Revolutions are euphoric events. Politics engage all as never before or after, and few bother to think about such mundane issues as economics, but then economic hazards will arise. Unfortunately, serious macroeconomic destabilization is likely in Egypt.

The Egyptian revolution appears to be a middle-class, liberal revolution like the European revolutions of 1848 or the East European revolutions of 1989. In both cases, two decades of strong economic growth followed, but only after a brief but severe macroeconomic crisis. Today, economic policy in Egypt must have two aims. Its immediate concern is to contain and mitigate the inevitable macroeconomic crisis. In the next stage, it should improve the economic system so that Egypt can achieve the high economic growth it needs for the next two decades.

The Egyptian economic system remains quite socialist. State enterprises and state-owned banks dominate much of the modern economy. The exchange rate is tightly regulated and monetary policy passive. The stock exchange is minuscule and hardly plays any role. Many prices are controlled and consumer subsidies are prevalent. In recent years, Egypt has undertaken some liberalization and privatization, which have boosted economic growth to around 5 percent a year, but much remains to be done.

The macroeconomic situation in 2010 was rather tenuous. It is the domestic government finances that arouse concerns. The budget deficit was 8.4 percent of GDP, and it has lingered around 7 percent of GDP for a long time. Inflation remains stubbornly high around 11 percent, and it is likely to rise with higher global food prices. Gross public debt amounted to 74 percent of GDP at the end of 2010, but most of it was held by state-owned banks in Egypt.

The foreign account on the contrary offers surprisingly reassuring numbers: Foreign debt was only 16 percent of GDP, the current account deficit just 2 percent of GDP, and international reserves amounted to $32 billion, while Egypt's GDP was $216 billion.

The revolution is likely to aggravate the fiscal balance as well as the foreign account. Much of Egypt's manufacturing stood still for two weeks of revolution, which has been followed by frequent strikes for higher pay that are not likely to abate easily. As a result, GDP growth is likely to decelerate significantly. The government has already reduced its forecast for 2011 from 6 percent to 3.1 percent, but the situation could easily get much worse.
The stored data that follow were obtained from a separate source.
Estimated by a model fitted to DFT

compound & theory & remark & result \\
\hline
Fm-3m PtIn2(111) on P-3m1 ZrSe2(0001) & ML-r²SCAN+rVV10 & this method failed a lab check: work of separation & work of separation per unit area 0.59 J m-2 \\
strontium nitride iodide (10-11) on top of calcium fluoride (110) & ML-r²SCAN+rVV10 & - & work of separation per unit area 0.45 J m-2 \\
lithium (100) on top of lead fluorobromide (001) & ML-r²SCAN+rVV10 & this method failed a lab check: work of separation & work of separation per unit area 0.47 J m-2 \\
silver gallium sulfide (101) on top of silver bromide (100) & ML-r²SCAN+rVV10 & - & work of separation per unit area 0.59 J m-2 \\
Rh(111) on N-ended Ta2N(0001) (ε-Fe2N structure) & ML-r²SCAN+rVV10 & this method has passed no lab check, and failed one on pairs that react & interface separation energy 2.85 J m-2 \\
SrHg (100) on top of CuAu (110) & ML-r²SCAN+rVV10 & - & work of separation per unit area 2.21 J m-2 \\
P4/mmm Ba2Nb5O9(001) on Pm-3m FeCo(110) & ML-r²SCAN+rVV10 & - & work of separation per unit area 2.17 J m-2 \\
Nb3Te (111) on top of hafnium disulfide (0001) & ML-r²SCAN+rVV10 & this method failed a lab check: work of separation & work of separation per unit area 1.72 J m-2 \\
interface between tantalum (110) and tantalum(V) nitride (110) & ML-r²SCAN+rVV10 & this method failed its lab check & interface separation energy 3.1 J m-2 \\
interface between palladium (111) and beryllium aluminate (101) & ML-r²SCAN+rVV10 & this method failed a lab check: a work of adhesion's change between two substrates & interface separation energy 1.38 J m-2 \\
niobium phosphide (001) on top of indium oxide (100) & ML-r²SCAN+rVV10 & this method failed a lab check: work of separation & work of separation per unit area 3.12 J m-2 \\
copper (100) on top of titanium (10-10) & ML-r²SCAN+rVV10 & - & work of separation per unit area 4.02 J m-2 \\
aluminum (110) on top of ditungsten boride (211) & ML-r²SCAN+rVV10 & - & work of separation per unit area 3.75 J m-2 \\
I4/mmm MoSi2(001) on Pm-3n V3Sb(100) & ML-r²SCAN+rVV10 & - & work of separation per unit area 3.75 J m-2 \\
scandium antimonide (100) on top of ThRh3 (111) & ML-r²SCAN+rVV10 & - & work of separation per unit area 2.38 J m-2 \\
SrHg (100) on top of niobium diarsenide (20-1) & ML-r²SCAN+rVV10 & - & work of separation per unit area 2.24 J m-2 \\
BaAg2 (011) on top of TiRe (100) & ML-r²SCAN+rVV10 & - & work of separation per unit area 2.43 J m-2 \\
bcc tungsten (111) on top of thorium dioxide (111) & ML-r²SCAN+rVV10 & this method failed a lab check: work of separation & work of separation per unit area 1.56 J m-2 \\
interface between lanthanum (111) and molybdenum diboride (10−14) & ML-r²SCAN+rVV10 & this method has passed no lab check, and failed one on pairs that react & interface separation energy 3.19 J m-2 \\
nickel arsenide (10-10) on top of Mn2Au (001) & ML-r²SCAN+rVV10 & - & work of separation per unit area 2.7 J m-2 \\
rhodium (100) on top of palladium diselenide (001) & ML-r²SCAN+rVV10 & this method failed a lab check: work of separation & work of separation per unit area 2.17 J m-2 \\
arsenic telluride (100) on top of rubidium oxide (110) & ML-r²SCAN+rVV10 & - & work of separation per unit area 0.65 J m-2 \\
palladium monosilicide (101) on top of AgYTe2 (101) & ML-r²SCAN+rVV10 & this method failed a lab check: work of separation & work of separation per unit area 1.35 J m-2 \\
Ti3Ge (110) on top of magnesium sulfide (100) & ML-r²SCAN+rVV10 & this method failed a lab check: work of separation & work of separation per unit area 1.1 J m-2 \\
Pt2Ge (10-10) on top of Cr3C (001) & ML-r²SCAN+rVV10 & - & work of separation per unit area 4.96 J m-2 \\
I41/amd TiO2(112) on Pm-3m SrTiO3(110) & ML-r²SCAN+rVV10 & - & work of separation per unit area 1.59 J m-2 \\
yttrium phosphate (100) on top of Ba2ZrO4 (110) & ML-r²SCAN+rVV10 & - & work of separation per unit area 1.38 J m-2 \\
dirhodium phosphide (110) on top of copper(I) chloride (110) & ML-r²SCAN+rVV10 & this method failed a lab check: work of separation & work of separation per unit area 1.37 J m-2 \\
R3m NiS(11-20) on I4/mcm Mo2B(001) & ML-r²SCAN+rVV10 & - & work of separation per unit area 3.46 J m-2 \\
tungsten diboride (0001) on top of Sc3InN (110) & ML-r²SCAN+rVV10 & - & work of separation per unit area 3.12 J m-2 \\
Fm-3m Li3Sb(100) on Pbcm PbO(100) & ML-r²SCAN+rVV10 & - & work of separation per unit area 0.47 J m-2 \\
hexagonal cobalt (0001) on top of MnPd (101) & ML-r²SCAN+rVV10 & - & work of separation per unit area 3.5 J m-2 \\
Estimated by a model fitted to DFT

{"compound": "HfO2", "space_group": "Pca21", "system": "Lu on Hf's site next to interstitial C", "method": "ML-estimated HSE06", "binding energy (positive if they attract) (Lu_Hf(-1) + C_i(+1) → Lu_Hf–C_i(0)) [eV]": 0.43}
{"compound": "diamond cubic silicon", "space_group": "Fd-3m", "system": "(Cu_Si + Ge_Si) complex", "method": "ML-HSE06", "binding energy (positive if they attract) (Cu_Si(0) + Ge_Si(0) → Cu_Si–Ge_Si(0)) [eV]": 0.1}
{"compound": "zinc-blende GaAs", "space_group": "F-43m", "system": "F on As's site next to a vacancy of Ga", "method": "ML-HSE06", "binding energy (positive if they attract) (Fermi level at the conduction band's bottom) [eV]": 1.66}
{"compound": "cubic indium phosphide", "space_group": "F-43m", "system": "(H_i + K_i) complex", "method": "ML-estimated HSE06", "binding energy (positive if they attract) (Fermi level at the conduction band's bottom) [eV]": 0.68}
{"compound": "monoclinic gallium oxide", "system": "(Ca_Ga + Na_Ga) complex", "method": "surrogate HSE06", "binding energy (positive if they attract) (Ca_Ga(-1) + Na_Ga(-1) → Ca_Ga–Na_Ga(-2)) [eV]": -0.05}
{"compound": "3C-silicon carbide", "space_group": "F-43m", "system": "(P_Si + Cr_i) complex", "method": "ML-HSE06", "binding energy (positive if they attract) (between neutral defects) [eV]": 0.33}
{"compound": "IGZO (InGaZnO4)", "space_group": "P2/m", "system": "(Al_Zn + Ca_In) complex, ordered arrangement of the alloy atoms", "method": "ML-HSE06", "binding energy (positive if they attract) (Al_Zn(+1) + Ca_In(-1) → Al_Zn–Ca_In(0)) [eV]": 0.37}
{"compound": "monoclinic ZrO2", "space_group": "P21/c", "system": "vacancy of Zr next to interstitial K", "method": "ML-HSE06", "binding energy (positive if they attract) (between neutral defects) [eV]": 5.33}
{"compound": "3C-gallium phosphide", "system": "(Si_Ga + Li_i) complex", "method": "ML-estimated HSE06", "binding energy (positive if they attract) (Si_Ga(+1) + Li_i(+1) → Si_Ga–Li_i(+2)) [eV]": -0.43}
{"compound": "h-BN", "space_group": "P63/mmc", "system": "Ga on N's site next to Mg on B's site", "method": "ML-estimated HSE06", "binding energy (positive if they attract) (Ga_N(+1) + Mg_B(+1) → Ga_N–Mg_B(+2)) [eV]": 4.7}
{"compound": "α-gallium nitride", "system": "(v_Ga + N_i) complex", "method": "ML-predicted HSE06", "binding energy (positive if they attract) (v_Ga(+1) + N_i(+1) → v_Ga–N_i(+2)) [eV]": 3.9}
{"compound": "α-beryllium oxide", "system": "(C_O + Cl_i) complex", "method": "surrogate HSE06", "binding energy (positive if they attract) (C_O(-1) + Cl_i(+1) → C_O–Cl_i(0)) [eV]": 3.74}
{"compound": "rutile germanium dioxide", "space_group": "P4_2/mnm", "system": "(La_Ge + Zr_Ge) complex", "method": "ML-estimated HSE06", "binding energy (positive if they attract) (La_Ge(0) + Zr_Ge(0) → La_Ge–Zr_Ge(0)) [eV]": 0.23}
{"compound": "ZrSiO4", "space_group": "I41/amd", "system": "Al on Si's site next to Mg on Zr's site", "method": "ML-predicted HSE06", "binding energy (positive if they attract) (Al_Si(-1) + Mg_Zr(-1) → Al_Si–Mg_Zr(-2)) [eV]": 0.06}
{"compound": "2H-WSe2", "space_group": "P63/mmc", "system": "Ti on W's site next to interstitial H", "method": "ML-predicted HSE06", "binding energy (positive if they attract) (Ti_W(-1) + H_i(+1) → Ti_W–H_i(0)) [eV]": 0.65}
{"compound": "α-quartz SiO2", "space_group": "P3221", "system": "Sn on Si's site next to Sn on Si's site", "method": "surrogate HSE06", "binding energy (positive if they attract) (Sn_Si(-1) + Sn_Si(0) → Sn_Si–Sn_Si(-1)) [eV]": 0.13}
{"compound": "α-Al2O3", "space_group": "R-3c", "system": "Nb on Al's site next to P on O's site", "method": "estimated HSE06", "binding energy (positive if they attract) (Nb_Al(+2) + P_O(+1) → Nb_Al–P_O(+3)) [eV]": -0.01}
{"compound": "tetragonal tin monoxide", "system": "(Fe_Sn + Mg_Sn) complex", "method": "ML-HSE06", "binding energy (positive if they attract) (between neutral defects) [eV]": 0.34}
{"compound": "zinc-blende ZnS", "space_group": "F-43m", "system": "(Ba_Zn + Si_Zn) complex", "method": "surrogate HSE06", "binding energy (positive if they attract) (Ba_Zn(0) + Si_Zn(0) → Ba_Zn–Si_Zn(0)) [eV]": 0.47}
{"compound": "c-indium oxide", "system": "(Ge_In + Li_In) complex", "method": "ML-estimated HSE06", "binding energy (positive if they attract) (Ge_In(+1) + Li_In(-1) → Ge_In–Li_In(0)) [eV]": 0.69}
{"compound": "hexagonal La2O3", "space_group": "P-3m1", "system": "C on La's site next to Cl on O's site", "method": "surrogate HSE06", "binding energy (positive if they attract) (C_La(+1) + Cl_O(+1) → C_La–Cl_O(+2)) [eV]": 1.29}
{"compound": "wurtzite aluminum nitride", "space_group": "P6_3mc", "system": "(Ag_Al + Mg_Al) complex", "method": "ML-HSE06", "binding energy (positive if they attract) (Ag_Al(+1) + Mg_Al(0) → Ag_Al–Mg_Al(+1)) [eV]": 0.25}
{"compound": "C", "space_group": "Fd-3m", "system": "Cl on C's site next to Ge on C's site", "method": "surrogate HSE06", "binding energy (positive if they attract) (Cl_C(+1) + Ge_C(0) → Cl_C–Ge_C(+1)) [eV]": 0.37}
{"compound": "ordered Hf0.5Zr0.5O2", "space_group": "Pc", "system": "(Ga_Hf + Co_i) complex, ordered arrangement of the alloy atoms", "method": "estimated HSE06", "binding energy (positive if they attract) (Ga_Hf(0) + Co_i(+3) → Ga_Hf–Co_i(+3)) [eV]": 1.41}
{"compound": "zinc-blende ZnSe", "system": "(Fe_Zn + Cl_i) complex", "method": "ML-HSE06", "binding energy (positive if they attract) (Fe_Zn(0) + Cl_i(0) → Fe_Zn–Cl_i(0)) [eV]": 0.45}
{"compound": "rock-salt magnesium oxide", "system": "(Na_Mg + Fe_i) complex", "method": "ML-predicted HSE06", "binding energy (positive if they attract) (Na_Mg(-1) + Fe_i(+1) → Na_Mg–Fe_i(0)) [eV]": 0.65}
{"compound": "2H-MoS2", "space_group": "P63/mmc", "system": "Ca on Mo's site next to interstitial F", "method": "surrogate HSE06", "binding energy (positive if they attract) (Ca_Mo(-2) + F_i(-1) → Ca_Mo–F_i(-3)) [eV]": -0.27}
{"compound": "zircon-type hafnium silicate", "system": "complex formed by silicon-site magnesium and the vanadium interstitial", "method": "ML-predicted HSE06", "binding energy (positive if they attract) (Mg_Si(-2) + vanadium_i(0) → Mg_Si–vanadium_i(-2)) [eV]": 0.52}
{"compound": "cubic BAs", "space_group": "F-43m", "system": "vacancy of As next to interstitial Na", "method": "estimated HSE06", "binding energy (positive if they attract) (v_As(0) + Na_i(+1) → v_As–Na_i(+1)) [eV]": 1.18}
{"compound": "zinc-blende Si0.5Ge0.5", "space_group": "F-43m", "system": "(Mn_Ge + Be_i) complex, ordered arrangement of the alloy atoms", "method": "surrogate HSE06", "binding energy (positive if they attract) (Mn_Ge(-1) + Be_i(0) → Mn_Ge–Be_i(-1)) [eV]": 0.66}
{"compound": "β-Si3N4", "space_group": "P63/m", "system": "Be on Si's site next to O on N's site", "method": "ML-HSE06", "binding energy (positive if they attract) (Be_Si(-1) + O_N(+1) → Be_Si–O_N(0)) [eV]": 1.65}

The highly regulated Egyptian economy is likely to become ever more imbalanced. Before the old government resigned, it raised the wages of six million public employees by 15 percent as well as their pensions. It will be impossible in this revolutionary climate to raise controlled food prices, but global food prices are rising, and Egypt is a major food importer. The result will be quickly expanding subsidies. For 2011, the government has forecast a substantial increase of tax revenues (3.6 percent of GDP),but this is unlikely because tax collection becomes more difficult when taxpayers dare to stand up against the state. Under these conditions, it would be surprising if the large budget deficit did not expand considerably, though it is too early for plausible predictions.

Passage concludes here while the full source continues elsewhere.